Each of these areas is being explored by both RegTech startups and seasoned technology giants such as IBM which are applying technology to regulatory challenges.
However Ms Walker acknowledged that RegTech could be highly disruptive, referencing the recent Davos World Economic Forum which in January was told that as many as 50,000 finance sector compliance jobs were under threat from RegTech solutions.
Although RegTech is on the rise, it remains dwarfed by fintech.
KPMG’s co-lead of global fintech Ian Pollari said that there were around 600 fintech businesses in Australia, compared to about 30 RegTechs, which were also receiving less funding than their fintech siblings.
Part of the challenge according to the RegTech startups that attended the roundtable is the inertia in large corporates, and the speed at which regulators are prepared to accept RegTech solutions.
Simple KYC co-founder and CEO Eric Frost said he had presented to large financial organisations and found himself competing with internal projects. Simple KYC has developed a solution intended to help organisations covered under the ‘know your customer’ provisions of the Anti-Money Laundering/Counter Terrorism Financing legislation.
“Decision making in bureaucracies is a huge challenge around the time to decision and information security. We have had people spent nine months doing a review.” Mr Frost said that sort of slow progress was a “huge barrier” for startups.
It may also reflect the fact that the banks are taking more of a DIY approach to RegTech, running their own distributed ledger, API and big data initiatives, for example.
According to Mr Pollari, this is certainly the case with the Wall Street banks. He said that 50 per cent of the patents registered by US banks in the last 12 months were in the RegTech area.
Delegates also felt that there was a reluctance to buy into RegTech solutions that had not received a clear stamp of approval from the regulators themselves.
Henry Davis York lawyer Vinod Kumar warned that could prove a long wait. “Getting ASIC to sign off on a platform? I can't fathom that – that's where lawyers come to play.”
He also noted that Australian principle based legislation and regulation could be difficult to reduce to a binary technology solution, which some led to attendees at the round table calling for regulators to move to more machine readable regulation, which was not ambiguous or open to interpretation.
Tyro executive director Jost Stollman said that RegTech provided an opportunity for a rethink about regulation and compliance, so that it was seen not as a hindrance but as an enabler of good business.
“Imagine a world where the regulator achieves openness and transparency in the financial services industry and people look after compliance themselves.”
He argued for a; “Cultural revolution when compliance moves from policing to doing the right thing.”
That however will require a new class of information system able to deliver genuine operational clarity according to Blackhall & Pearl managing partner, Harry Toukalas.
He said organisations felt that they were “drowning in information, but starving for insights.”
He said Blackhall & Pearl has been working with MIT’s innovation lab on AI solutions that explore employee conduct and attempt to identify and stamp out rogue behavior which he said could be the hardest element of regulatory compliance.

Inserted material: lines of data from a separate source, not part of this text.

Si -0.006 -7.646 8.115
Se -1.959 -3.537 8.097
Se 1.953 -3.548 8.083
Si -3.887 -11.744 9.791
Si 0.026 -11.722 9.802
Se 1.867 -15.917 9.919
Si 3.923 -11.811 9.888
Si -1.935 -10.43 9.91
Si 2.005 -10.44 9.907
Se -0.133 -6.2 9.924
Si 0.004 -0.747 9.873
Se 3.548 -6.344 9.996

One interstitial Al atom (AlSe18Si36, charge +1), loosely relaxed in r2SCAN+rVV10:
55
Lattice="0 0 10.8172 -5.8629 -9.7253 0 5.8629 -9.7253 0" pbc="T T T"
Si -0.003 -18.71 0.885
Al -1.954 -14.431 0.898
Se 0.148 -13.18 0.894
Si -1.954 -9.001 0.897
Si 1.957 -8.985 0.91
Si -3.907 -7.675 0.898
Si -0.001 -7.675 0.897
Si 3.909 -7.65 0.897
Se -1.954 -3.49 0.897
Se 1.808 -3.453 0.903
Se -1.831 -15.937 2.675
Se 2.034 -15.947 2.701
Si 3.902 -11.766 2.721
Si -1.964 -10.429 2.706
Si 1.972 -10.41 2.717
Se 0.02 -6.221 2.703
Si -0.037 -0.677 2.705
Si -3.936 -11.713 2.795
Si 0.008 -11.72 2.795
Si 0.03 -18.734 4.54
Se -0.007 -13.283 4.483
Si -1.961 -9.01 4.532
Si 1.902 -9.017 4.549
Si -3.905 -7.669 4.511
Si -0.012 -7.671 4.514
Se 1.985 -3.564 4.474
Se -1.951 -3.504 4.507
Si 3.893 -7.962 5.135
Se 1.967 -15.927 6.305
Se -1.952 -15.715 6.307
Si -3.885 -11.851 6.298
Si -0.02 -11.849 6.315
Si 3.91 -11.752 6.306
Si -1.952 -10.489 6.306
Si 1.885 -10.51 6.315
Se -0.01 -6.203 6.307
Si 0.073 -0.786 6.297
Si 3.927 -7.965 7.473
Si 0.054 -18.743 8.064
Se -0.03 -13.287 8.138
Si -1.947 -9.01 8.081
Si 1.927 -9.008 8.072
Si -3.895 -7.669 8.098
Si -0.002 -7.67 8.1
Se 1.964 -3.562 8.13
Se -1.957 -3.504 8.105
Si -3.916 -11.721 9.815
Si 0.028 -11.714 9.82
Se -2.075 -15.935 9.938
Se 1.938 -15.946 9.911
Si 3.915 -11.766 9.892
Si -1.944 -10.43 9.906
Si 1.992 -10.402 9.907
Se -0.074 -6.223 9.911
Si -0.016 -0.685 9.895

“Will AI be able to monitor, yes, analyse, perhaps, predict and shape human behavior? That’s the real challenge,” he said.
Wrapping up the session – which attracted about 100 people, including bankers, lawyers and technologists – ASIC commissioner John Price said the key challenge for regulators when thinking about fintech and RegTech was that “Consumers want a flawless experience, but they want to be safe.”
He said that there were risks associated with RegTech particularly around cyber security, and that some organisations might adopt RegTech as a tick-and-click expediency rather than a genuine compliance and risk reduction exercise.
Nevertheless he said that he felt RegTech offered an “Opportunity to move from a rear view mirror to a learning and predictive approach – to change the role (of regulators) from policeman to coach. I think that's very powerful.”